Workflow
There are different approaches of working with R Markdown. Before you start writing your thesis, it is important that you decide on how much code you want to include in the .Rmd file.
You can code everything in the R Markdown file, but I found that this may not be the best idea. As much as I like to keep things in one place, I would recommend you to do the ‘hard’ part of coding in a normal R file, and just include light code in the R Markdown file. The reason is twofold. First, there is not much to be gained to do your data preparation in R Markdown, if you are not explicitly using it in your text. It will just extend the rendering time in the end. Secondly, I think the file gets more confusing, the bigger it gets.
I worked with three files in total:
The first file (1) was a normal R file for preparing the data set, where I checked the structure of the data and changed the format of variables. All my screens that I had to take in order of the random forest model to work took place here. In the end I saved this final data frame as a feather file, which is described below.
The second file (2), also a R file, was used for the model estimation and validation. I imported the feather data frame from (1) and ran the models. Every model and its validation were saved as a RDS file, also described below.
The third and final file was the R Markdown .Rmd file (3). Here I wrote all my text and imported the files which were saved in (1) and (2). The first chapter of my thesis was an overview over the data set, therefore I first imported the prepared file from (1) and did some summary statistics with kable described in Chapter Tables. Furthermore I did some boxplots of important variables described in Chapter Figures. For my results I imported the files from (2) and then plotted the residuals and other results directly in code chunks.
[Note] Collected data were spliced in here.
Q: What does r²SCAN+rVV10 give for ordered GeTe0.5Se0.5 [Pmc2_1, no. 26]?
A: The upper limit on the depth of the polar energy well is 21.5 meV atom⁻¹ and the energy of the nonpolar reference structure relative to the polar phase is 21.5 meV atom⁻¹.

Task: estimate the DFT-r2SCAN result for tetragonal GaMn2Ni (P4/nmm, #129).
Answer: theoretical density 7.64 g/cm³, signed distance to the hull of all other phases (positive above) -6 meV per atom and N(EF) 0.41 per eV per atom

Q: What does DFT-r2SCAN give for BaCoN (Cmcm)?
A: The theoretical density is 5.73 g/cm³, the cohesive energy Ec is 4.39 eV atom⁻¹ and the N(EF) is 0.083 per eV per atom.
Computed values

the reaction AlH(CH3)2F* + TaF4* → Al(CH3)2F* + TaHF4* on Al-terminated Al3Ta(110) / RPBE//rev-vdW-DF2 (remark: no saddle, as the path falls straight to the products) / E_max(proposed path) − ΣE(separately adsorbed reactants) 0.66 eV
the reaction MoI2* + H* → MoI* + HI* on Mo(110) / r2SCAN+rVV10//rev-vdW-DF2 (remark: the same calculation in rev-vdW-DF2 missed its lab check; a bond is so stretched that an adsorbate may be little more than its pieces; no saddle, and the path may rise further; the top lies below the separated reactants or products) / E_max(proposed path) − ΣE(separately adsorbed reactants) 1.84 eV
First-principles data

## CoSe2 in Fd-3m, (001) surface, 9.6 Å film
r²SCAN results
remark: doubtful: it includes the strain energy of another functional's geometry
E_surf: 0.59 J/m²

## Rh4Pt5Zn(1 1 0) surface in P4/mmm, 5.8 Å thick film
r2SCAN+SOC results
remark: doubtful: it includes the strain energy of another functional's geometry
E_surf: 2.21 J/m²

## MoSi2-type Au2Al(1 0 0) surface in I4/mmm, 6.7 Å thick film
PBEsol results
E_surf: 1.42 J/m²

## Pd2AuCu3(1 1 0) surface in P4/mmm, 6.4 Å thick film
HSE06 results
remark: doubtful: it includes the strain energy of another functional's geometry
E_surf: 1.26 J/m²

## CoPdAs6 in C2/m, (100) surface, 8.4 Å film
LDA results
remark: doubtful: it includes the strain energy of another functional's geometry
E_surf: 1.04 J/m²

## Cr3GaC in Cmcm, (110) surface, 5.4 Å film
MACE-MPA-0 (machine-learned potential) results
E_surf: 2.32 J/m²

## CaZn3Ge2(1 0 0) surface in C2/m, 21.5 Å thick film
vdW-DF2 results
remark: doubtful: it includes the strain energy of another functional's geometry
E_surf: 0.76 J/m²

## Mn5ZnGa4(1 1 0) surface in P4/mmm, 7.6 Å thick film
r²SCAN results
E_surf: 1.26 J/m²

## LaYCrN4(1 1 0) surface in P2_1/m, 7.6 Å thick film
r²SCAN results
E_surf: 1.19 J/m²

## FeB(1 0 0) surface in Cmcm, 5.7 Å thick film
PBEsol results
E_surf: 3.63 J/m²

## Pd5Au2Zn2 in C2/m, (001) surface, 11.3 Å film
HSE06 results
remark: doubtful: it includes the strain energy of another functional's geometry
E_surf: 1.26 J/m²

## ZrTa2C(1 0 0) surface in Cmmm, 4.8 Å thick film
SevenNet-l3i5 (machine-learned potential) results
E_surf: 1.42 J/m²

## Hf2CuZn6(10-10) surface in P-3m1, 9.2 Å thick film
PET-OMat-S (machine-learned potential) results
E_surf: 1.28 J/m²

## Zr4IrGa(1 0 0) surface in I422, 6.6 Å thick film
HSE06 results
remark: doubtful: it includes the strain energy of another functional's geometry
E_surf: 1.96 J/m²

## K2AgVSe4(1 0 0) surface in Fddd, 5.9 Å thick film
PBEsol results
E_surf: 0.76 J/m²

## CaScSe2(10-10) surface in R-3m, 6.8 Å thick film
SOGGA results
remark: doubtful: it includes the strain energy of another functional's geometry
E_surf: 1.17 J/m²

Calculated properties

formula	symmetry	functional	remark	energy of mixing from Zr3CN and Zr3CP in the R3c structure [meV/atom]
Zr6C2PN	R3	DFT (PBEsol)	doubtful: it includes the strain energy of another functional's geometry	12.90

First-principles data

| compound | symmetry | theory | result |
|---|---|---|---|
| Ba2V3F10 | No. 12 | r2SCAN+U | conduction-band effective mass along b 0.52 mₑ; electron effective mass at 25° from c* 0.54 mₑ; electron effective mass at 6° from [10−1] 0.59 mₑ |
| Tl3Bi3NpS8 | No. 166 | r2SCAN+rVV10 | in-plane electron effective mass m*ab 0.24 mₑ; effective electron mass in the c direction 0.23 mₑ |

First-principles data

Within one-shot HSE06 on r²SCAN+rVV10 orbitals and geometries, a polar o-phase (Pca21) HfO2 (110) film with 8 layers of metal ions and vacuum on both sides (polar axis c, at +3% biaxial strain, bare) (remark: not checked against measurements; the k-mesh can miss a band edge) is found to have an electron affinity (from the bulk band edge, mean of both faces) of 0.83 eV.

Within one-shot HSE06 on r²SCAN+rVV10 orbitals and geometries, a vacuum-separated Hf0.5Zr0.5O2 (211) slab containing 5 cation planes and constructed from the antipolar orthorhombic structure (space group Pbca) (indexed on a 10.0 × 5.2 × 5.1 Å cell, Hf and Zr in alternate planes, with 4 H2O taken up on each face per 90 Å² cell) (remark: not checked against measurements; sensitive to the arrangement of H; the k-mesh can miss a band edge) is found to have an electron affinity (from the bulk band edge, face with the higher vacuum level) of 1.85 eV and an electron affinity (from the bulk band edge, face with the lower vacuum level) of 1.48 eV.

Within r²SCAN+rVV10, a vacuum-separated ZrO2 (100) slab containing 6 cation planes and constructed from the antipolar orthorhombic structure (space group Pbca) (indexed on a 10.1 × 5.3 × 5.1 Å cell, with 2 HF taken up on each face per 27 Å² cell) (remark: not checked against measurements; sensitive to the arrangement of H; the k-mesh can miss a band edge) is found to have an electron affinity (from the bulk band edge, mean of both faces) of 3.68 eV.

Calculated properties

According to DFT-HSE06, Al3BC3 [P6_3/mmc] has a magnetic moment per atom of 0.00 μ_B/atom.
According to r2SCAN+rVV10, La4YTe7 [Cm] has a magnetic moment per atom of 0.00 μ_B/atom.
At the r2SCAN+rVV10 level, La3BiO [Pm-3m] shows a magnetic moment per atom of 0.00 μ_B/atom.
According to DFT-r2SCAN, MgBi2Te4 [R-3m] has a magnetic moment per atom of 0.00 μ_B/atom.
At the DFT-r2SCAN level, Ni5Mg4Sb4 [R3m] shows a magnetic moment per atom of 0.00 μ_B/atom.
At the DFT-r2SCAN level, RuNbB [Pmma] shows a magnetic moment per atom of 0.00 μ_B/atom.
At the DFT-r2SCAN level, Al8Fe3 [C2/c] shows a magnetic moment per atom of 0.00 μ_B/atom.
At the HSE06+D3 level, Ga2MgTe2S2 [R-3m] shows a magnetic moment per atom of 0.00 μ_B/atom.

With ωB97M-V//ωB97X-D3(BJ), we obtain for the gas-phase ligand exchange Ru(C2H5)Cp(CO)2 + SiH2Cl2 → RuHCp(CO)2 + SiHCl2CH2CH3 (remark: not checked against measurements; part of the path wasn't followed, so the barrier may be higher) an activation enthalpy at 298 K relative to the separated reactants on the singlet surface of 169.0 kJ mol⁻¹.
With CCSD(T)//ωB97X-D3(BJ), we obtain for the gas-phase dissociative electron attachment e⁻ + HSCH2CH2SH → HSCH2CH2S⁻ + H (parent molecule: 1,2-ethanedithiol) (remark: not checked against measurements) a thermodynamic threshold (T = 0 K) of 1.35 eV.
With DFT-r2SCAN, we obtain for C$_{Al}$ in corundum (Al$_{2}$O$_{3}$) (ground-state structure at each charge state q) (remark: not checked against measurements) a min eig(P$_{ij}$), elastic dipole tensor, q = +1, E$_{F}$ − E$_{VBM}$ = 0 (positive for expansion) of -2.9 eV, an intermediate principal value of the elastic dipole tensor (positive = expansive) for charge state +1, Fermi level at the VBM of -2.9 eV and a maximum principal elastic dipole, charge +1, E$_{F}$ − E$_{VBM}$ = 0 (positive for expansion) of 15.4 eV.
Calculations on a threefold-coordinated N with a dangling bond (bonded to three Ga) near the Al$_{2}$SiO$_{5}$/GaN(0001) interface (1.1 Å into the GaN from interface 2, the N face, (000-1), of GaN against Al2SiO5, total charge 0, reaction: among the atoms of N• + H2, a step that breaks N-H and forms N-H) with DFT-r2SCAN (remark: one path at one site in one model; not checked against measurements) yield an energy difference between final and initial states, E$_{f}$ − E$_{i}$ of 0.00 eV.
Calculations on SiMe3(NHSiMe3) adsorbed on bare Cu(111) (molecular adsorption, coverage 0.67 nm⁻²) with vdW-DF2 (remark: the same calculation in r2SCAN+rVV10 missed its lab check) yield an E$_{ad}$ (negative values indicate attraction to the surface) of -0.56 eV.
Calculations on the initial uptake of Mo(CO)6 with no inhibitor on Si(100)-(2×1), with one OH and one H on each dimer, and every OH on the same side of the row versus amorphous SiO2 with 4.1 OH per nm² (precursor at 10 Pa) with transition-state theory on HSE06-D3(BJ)//r2SCAN+rVV10 (no better than guessing on published processes) (remark: r2SCAN+rVV10 missed its lab check on sticking probabilities; first steps on ideal surfaces, not a film's selectivity; one patch of a glass that a learned potential made; the slab has a lower form; this approach missed its lab check on selectivity) yield a log10 of the uptake rate on hydroxylated Si over that on SiO2 (150 °C) of -6.1, a log10 of the uptake rate on hydroxylated Si over that on SiO2 (250 °C) of -4.9 and a log10 of the uptake rate on hydroxylated Si over that on SiO2 (350 °C) of -4.1.
Calculations on hexagonal SiC (4H, P6₃mc) containing 7.6×10²⁰ Ga atoms/cm³ in place of 1.56% of the Si atoms (r2SCAN cell dimensions of the dopant-free crystal, periodic neutral dopants, h site 4-fold coordinated by C, local point group 3m, spin-orbit effects excluded) with LAK on r2SCAN geometries (remark: not checked against measurements; another form is close in energy, and other methods may prefer it) yield a rigid-band E$_{V}$ − E$_{F}$ of the undoped host at the same hole density of 0.137 eV and a D(E$_{F}$) for rigid bands of the pure host at matched hole density of 8.4e+21 per eV per cm³.
Calculations on the gas-phase dissociation PhPO3H2⁺ → C6H6O2P (SMILES O=[P](O)c1ccccc1) + OH⁺ (parent molecule: phenylphosphonic acid) with ωB97M-V//ωB97X-D3(BJ) (remark: not checked against measurements) yield an E$_{diss}$ at 0 K of 8.84 eV.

{"compound": "hexagonal CsNiF3", "space_group": "P6_3/mmc", "observed": "ordered moment 2.26 μB (for Ni, neutron diffraction); CsNiF3 (phase not stated): saturation moment per atom 0.12 μB (4.2 K, not the form ordering near 2.7 K)", "method": "r²SCAN+U", "remark": "the magnetic order is undecided", "largest atomic moment [μB]": 1.73, "magnetisation [T]": 0.27, "lead of parallel spins over the best other order [meV per magnetic atom]": 0.0}
{"compound": "HfZrC", "space_group": "C2/m", "method": "PBEsol", "bulk modulus [GPa]": 137}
Simulation summary

Ruddlesden-Popper F7K3Zn2
functional: DFT-r2SCAN
magnetic moment: 0.00 μB per atom

BaO5Ti2 (C2)
functional: r²SCAN+rVV10
volume: 12.6 Å³ per atom
expt.: volume 12.70 Å³/atom (293 K, diffraction)

Zn8TeSe7 (F-43m), (100) surface
functional: DFT-r2SCAN
surface energy: 0.55 J/m²

AgAlCd2S4 (I-42m)
functional: DFT-r2SCAN
bulk modulus: 64 GPa

Cd2Te3Zn (Cc)
functional: r²SCAN+rVV10
lattice thermal conductivity along a at 300 K by the Boltzmann equation in r2SCAN: 4.29 W/(m K)
lattice thermal conductivity along b at 300 K by the Boltzmann equation in r2SCAN: 3.78 W/(m K)
lattice thermal conductivity along c at 300 K by the Boltzmann equation in r2SCAN: 3.82 W/(m K)
free path beyond which half of the heat is carried at 300 K by the Boltzmann equation in r2SCAN: 147.9 nm
mean lattice thermal conductivity with one isotope of each element at 300 K by the Boltzmann equation in r2SCAN: 4.00 W/(m K)
share of the heat-carrying phonons' scattering that is by four-phonon collisions at 300 K by the Boltzmann equation in r2SCAN: 23.2 %

BaLaMgRuO6 (F-43m), (110) surface
functional: DFT-r2SCAN
surface energy: 1.24 J/m²

Ca2NdO6Ta (P21)
functional: DFT-r2SCAN
volume: 13.4 Å³ per atom

ordered Ta0.5Nb0.5O2 (I41md)
functional: DFT-HSE06
magnetic moment: 0.00 μB per atom

Ti3PtC (Cmcm)
functional: DFT-r2SCAN
bulk modulus: 188 GPa

BCa2N (C2/m)
functional: DFT-r2SCAN
bulk modulus: 44 GPa

Co7Mn (I4/mmm)
functional: DFT-r2SCAN
magnetic moment: 2.08 μB per atom

AsGa2Pt8 (001) surface (P4/mmm)
functional: DFT-r2SCAN
surface energy: 1.16 J/m²

CaO4Y (Cm)
functional: DFT-HSE06
highest vibration at Γ, without the longitudinal shift, in HSE06: 1294 cm⁻¹
scattering efficiency of the strongest Raman line above 50 cm⁻¹ in HSE06: 159.1 10⁻⁹ per cm and steradian
scattering efficiency of all the Raman lines above 50 cm⁻¹, longitudinal ones aside, in HSE06: 452.4 10⁻⁹ per cm and steradian
share of the strongest Raman line in the spectrum's area, in HSE06: 35 %
frequency of the strongest Raman line in HSE06: 1294 cm⁻¹

Hf3Si4Zr2 (100) surface (P41212)
functional: DFT-r2SCAN
surface energy: 2.11 J/m²

Nd3O7Ta (Cmcm)
functional: r²SCAN+rVV10
remark: 4f moments left out
magnetic moment: 0.00 μB per atom

BaZnOSe (Cmcm)
functional: a fit to the RPA's screening (on r²SCAN's bands)
inverse range of the screening: 1.29 Å⁻¹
Simulation summary

formula; symmetry; method; remark; theoretical band gap [eV]; experimental value
Li5AuAs2; P63/mmc; HSE; -; 0.41; -
gallium hafnium oxide Ga2HfO5; Cmcm; HSE; -; 5.21; -
ilmenite-type zinc tin trioxide; R-3; r2SCANh; -; 3.21; optical gap = 3.7 eV (at an unstated temperature, by optical absorption)
LiNi5O5F; P4/mmm; r2SCAN+U; -; 3.39; -
Sr3GaP3; Cmce; HSE; -; 1.38; -
DyO(OH); P-421m; HSE; 4f levels left out; 6.73; -
LiLaB2O5; C2221; DD-r2SCANH with spin-orbit coupling; -; 8.60; -
Pa4VS5; R-3m; r²SCAN; -; 0.00; -
SnS (stannous sulfide); Cmc21; HSE; -; 1.40; SnS (Pnma): band gap = 1.07 eV
rubidium potassium gold phosphide Rb2KAu3P2; R-3m; GW (G₀W₀@r2SCAN); -; 2.08; -
lanthanum zirconium iodide LaZrI6; P2/m; HSE; -; 0.92; -
NaCl-type lithium bromide; -; HSE; -; 6.21; band gap = 7.6 eV (NaCl structure)
TlFeS2; I-4m2; r²SCAN; -; 0.76; -
strontium gold phosphide Sr2AuP; R-3m; HSE; -; 0.88; -
Na6O2Te; Fm-3m; GGA-PBE; -; 0.73; -
CsCd4S4Br; P3m1; HSE; -; 2.40; -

With MACE-MPA-0 (machine-learned potential), we obtain for Ba2PbSnO6 (P4/mmm) a lowest Γ-point phonon frequency excluding acoustic modes (imaginary reported as negative) of 69.22 cm⁻¹.
With PBE, we obtain for trigonal indium aluminum antimonide (In2AlSb3) (P3m1, No. 156) an average volume per atom of 34.6 Å^3/atom.
Calculations on WC-type niobium nitride (uniaxially strained by +2% along [1-100]) with PBEsol (remark: without LO-TO splitting) yield a highest-frequency Γ mode without LO–TO splitting of 539 cm⁻¹.
With r²SCAN, we obtain for Ta3ZrC4 (Cmmm) (on the lattice of Ta3TiC4) an electronic DOS in a window of about ±0.2 eV centered on the Fermi energy of 0.277 states/eV per atom.
Calculations on cubic potassium hexachloroniobate(V) (KNbCl6) (F-43m, No. 216) (+2.4% (001) biaxial strain) with LDA (remark: without LO-TO splitting) yield a highest-frequency Γ mode without LO–TO splitting of 378 cm⁻¹.
With PBEsol, we obtain for orthorhombic InGa2P2Sb (Imm2, No. 44) an electronic DOS in a window of about ±0.2 eV centered on the Fermi energy of 0.016 states/eV per atom.
Measurements on unstrained WSi2 (I4/mmm) find a volume of 13.48 Å³/atom (diffraction). Calculations on tetragonal tungsten disilicide (uniaxially strained by -0.75% along [100]) with PET-OMAD-S (machine-learned potential) yield an average volume per atom of 13.3 Å^3/atom.
Calculations on cubic strontium hafnium tin oxide (Sr2HfSnO6) (Fm-3m, No. 225) with r²SCAN yield an effective mass of electrons of 0.36 mₑ.
With PBEsol, we obtain for tetragonal Cd2SSe (P4/nmm, No. 129) (remark: doubtful) an electronic DOS in a window of about ±0.2 eV centered on the Fermi energy of 0.114 states/eV per atom.
With r²SCAN, we obtain for hexagonal ThPtPb intermetallic (P-62m, No. 189) (constrained to the ThCoPb lattice) an electronic DOS in a window of about ±0.2 eV centered on the Fermi energy of 0.788 states/eV per atom.
Calculations on rhombohedral gold antimonide (Au5Sb) (R32, No. 155) (-0.8% (0001) biaxial strain) with WC yield an electronic DOS in a window of about ±0.2 eV centered on the Fermi energy of 0.319 states/eV per atom.
In experiments on CsPbI3 (Pnma) at ambient pressure, the volume is 47.46 Å³/atom (295 K, diffraction). With LDA, we obtain for α-CsPbI3 (Pm-3m) (at 4 GPa) an average volume per atom of 40.5 Å^3/atom.
With PBE+D3(BJ), we obtain for trigonal indium scandium oxide (InScO3) (P3m1, No. 156) an average volume per atom of 13.0 Å^3/atom.
With PET-MAD-S 1.6 (machine-learned potential), we obtain for trigonal zinc mercury telluride (ZnHgTe2) (P3m1, No. 156) (constrained to the CdHgTe2 lattice) a B0 of 24 GPa.
Calculations on InGaAlP3 (P3m1) (on the lattice of InGaAlAs3) with PET-OMat-S (machine-learned potential) yield an isotropic shear modulus μ (Hill approximation) of 36.27 GPa, an E_VRH of 82.44 GPa, an elastic stiffness coefficient c11 of 88.47 GPa, an elastic stiffness coefficient c12 of 14.32 GPa, an elastic stiffness coefficient c13 of 8.90 GPa and an elastic stiffness coefficient c33 of 99.18 GPa.
Calculations on rock-salt ScBi (Fm-3m) with RPBE yield an electronic DOS in a window of about ±0.2 eV centered on the Fermi energy of 0.195 states/eV per atom and a Fermi velocity averaged over the Fermi surface of 5.851 10⁵ m/s.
Calculated properties

A surface Rh atom (bonded to 9 Rh, and to O of the adsorbate; 0.1 Å above the adsorbate-free surface's top heavy atom; one of 3 alike) beside intact adsorbed O3 on bare Rh(111) (coverage 1.01 per nm²) was studied in PBEsol ΔSCF on r2SCAN+rVV10 geometries (remark: at best metastable, as a reacted form is lower), where its core-level Rh 3d5/2 binding energy (from the Fermi level, calibrated to one measured line) equals 307.26 eV and its core-level Rh 3d5/2 binding-energy shift (relative to the substrate's own line) equals 0.04 eV.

First-principles data

| Compound | Symmetry | Functional | Lightness (L*) | a* value | CIELAB yellow-blue coordinate b* | C*ab |
|---|---|---|---|---|---|---|
| Pt2Ag3Au3 | Immm | r2SCAN | 82 | 2 | 4 | 5 |
| Sc3AuSi3 | C2/m, #12 | r2SCAN | 74 | -1 | -1 | 1 |
| Ba2Mg6In3 | P-62m, #189 | r2SCAN | 77 | 1 | -6 | 6 |
| BaRhZn2 | Cmcm, #63 | r2SCAN | 80 | -1 | 3 | 3 |
| NdIrIn2 | Cmcm | r2SCAN | 77 | 3 | -1 | 3 |
| Y2Ru3Si | P63/mmc | r2SCAN | 81 | -1 | 2 | 2 |
| Pt12Zn3Ga | P4/mmm, #123 | r2SCAN | 85 | -5 | 2 | 5 |
| La6InSb | P4/mmm, #123 | r2SCAN | 84 | 1 | 8 | 9 |
| Mg7In2Ga2 | C2/m, #12 | r2SCAN | 92 | 0.00 | -1 | 1 |
| Y3Ge5 | P-62c, #190 | r2SCAN | 81 | -3 | 4 | 5 |
| Au2PoS | Cm, #8 | r²SCAN+rVV10 | 77 | -1 | 3 | 3 |
| InNb6Te3Se5 | P-6, #174 | r2SCAN | 72 | 1 | 1 | 2 |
Calculated properties

When an In atom (neighbours O at 2.06, 2.07, 2.12, 2.22, 2.37 and 2.42 Å; nearest metal Zn at 2.96 Å; 4.57 Å from the defect) at an O vacancy (charge +1; the missing O was bonded to 3 In and 1 Ga; nearest metals In at 1.7 Å, Ga at 2.0 Å, In at 2.5 Å, In at 2.5 Å and Zn at 3.3 Å) in a-InGaZnO₄ at a low density of 5.53 g/cm³ is calculated with LAK on r2SCAN geometries (remark: a learned potential made the glass; this form is never the stable one in HSE06), the N_s↑ − N_s↓ in the atom's PAW sphere is 0.002 electrons, the atomic p spin population (PAW sphere) is 0.001 electrons and the d contribution to the atomic spin moment inside the PAW sphere is 0.000 electrons.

Computed values

formula & symmetry & case & theory & remark & result \\
\hline
ordered Cd$_{0.5}$Mg$_{0.125}$Zn$_{0.375}$Te & I-4m2, no. 119 & - & DFT (PBEsol) & - & hole eff. mass (directional harmonic avg.) 0.181 m_0; mixing enthalpy with respect to P-4m2 CdZnTe$_2$ and P-4m2 CdMgTe$_2$ 4.018 meV per atom \\
ordered As$_2$S$_2$Te$_{0.5}$Se$_{0.5}$ & Imm2, no. 44 & - & r2SCAN+D3(BJ) & doubtful & hole eff. mass (directional harmonic avg.) 2.377 m_0 \\
MgSnGeSiN4 & P1 & - & DFT (PBE) & doubtful & hole eff. mass (directional harmonic avg.) 3.457 m_0 \\
Bi$_2$Te$_2$S & R3m, no. 160 & 2D sheet, 2 layers & DFT (PBEsol) & - & hole eff. mass (directional harmonic avg.) 0.436 m_0 \\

First-principles data

rubidium copper bromide RbCuBr2 (I4/mcm) by HSE06 hybrid DFT -> theoretical band-gap energy 3.85 eV
Fe(BF4)F (P4/n) by r2SCAN+U -> theoretical band-gap energy 3.97 eV
Nb4SiN2S (P-6m2) by r2SCAN+rVV10 -> theoretical band-gap energy 0.00 eV
NaHI2 (R-3m) by DFT (PBE) -> theoretical band-gap energy 3.45 eV
SrSnS2 (P41212) by HSE06 hybrid DFT -> theoretical band-gap energy 0.77 eV
NaCN phase III by HSE06 hybrid DFT -> theoretical band-gap energy 6.85 eV
europium magnesium sulfide EuMgS2 (R-3m) by DFT (PBE) -> theoretical band-gap energy 0.00 eV
wurtzite LaN (P63mc) by DFT (PBE) -> theoretical band-gap energy 1.09 eV
cesium silver niobium selenide Cs2AgNbSe4 (I-4) by HSE06 hybrid DFT -> theoretical band-gap energy 1.81 eV
TlPH4I4 (I41/a) by HSE06+D3 -> theoretical band-gap energy 2.09 eV
Ra3As2S8 (C2/c) by DD-RSH-CAM with spin-orbit coupling -> theoretical band-gap energy 3.50 eV
G-phase Mg6Ni16Ge7 by r2SCAN meta-GGA -> theoretical band-gap energy 0.00 eV
lithium silver selenide LiAgSe (P1) by r2SCAN meta-GGA -> theoretical band-gap energy 0.97 eV
vacancy-ordered double perovskite Rb2SnBr6 (Fm-3m) by HSEsol -> theoretical band-gap energy 2.37 eV
Sc-Pt-Ga compound ScPtGa4 (Cmcm) by r2SCAN meta-GGA -> theoretical band-gap energy 0.00 eV
barium strontium bromide BaSr2Br6 (P-31m) by r2SCAN+rVV10 -> theoretical band-gap energy 5.09 eV
beta-CdIn2Se4 (I-4) by HSE06 hybrid DFT -> theoretical band-gap energy 1.85 eV [lab value: band gap = 1.3 eV (β, indirect, absorption edge)]
Na4HgCd2Zn (P-4m2), no spin by r2SCAN meta-GGA -> theoretical band-gap energy 0.00 eV
NaSr2IO6 (P21/c) by r2SCAN meta-GGA -> theoretical band-gap energy 3.59 eV
aluminum chromium sulfide AlCr3S6 (Imm2) by r2SCAN meta-GGA -> theoretical band-gap energy 1.15 eV
praseodymium bromide PrBr3 (P63/m) by r2SCAN+rVV10 (remark: 4f levels left out) -> theoretical band-gap energy 3.86 eV
Mn4RuB2P (I4/mcm) by r2SCAN meta-GGA -> theoretical band-gap energy 0.00 eV
lanthanum nickel selenide La5NiSe4 (R-3m) by r2SCAN+rVV10 -> theoretical band-gap energy 0.00 eV
Sr-Sn compound Sr2Sn (Pnma), start: r²SCAN by GW (G0W0 from r2SCAN) -> theoretical band-gap energy 0.75 eV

Figure 1: Flowchart for the three different files
Feather
Installing the feather package can save you loads of time when dealing with big data sets. Instead of always reading in your data with read.csv or read.xls you just use read feather, which is so much faster. After the first time your data is in the global environment you should use:
library(feather)
write_feather(your_data, "your_data.feather")
Now your data is saved as a feather file and can be quickly read in your next R session or the .Rmd file with:
your_data <- read_feather("your_data.feather")
Feather is really great for dealing with big data frames, but cannot save R objects.
RDS
RDS is a way of caching R objects or data frames. Although you should use feather when dealing with data frames, because it is quicker, you need RDS for saving R objects. I ran pretty big random forest models for my thesis and instead of doing that every time, I saved the output:
saveRDS(big_object, "big_object.rds")
As with feather you can just read the output again with:
big_object <- readRDS("big_object.rds")
Because I did the heavy coding in different files, I only read in the output with either feather or RDS in my R Markdown file.
Note that this only works if all your data is in the same working directory as your ‘heavy’-lifting files. You should just point the working directory of all files into one folder.
Experiments
As your R Markdown file gets bigger, the rendering time also extends. For your last format changes, it is probably helpful if you generate a different .Rmd file with which you can experiment. Especially for things like tables, your cover or the ‘Einverständniserklärung’ you do not want to render the whole document. For all my \(\LaTeX\) stuff and tables I experimented in a different file.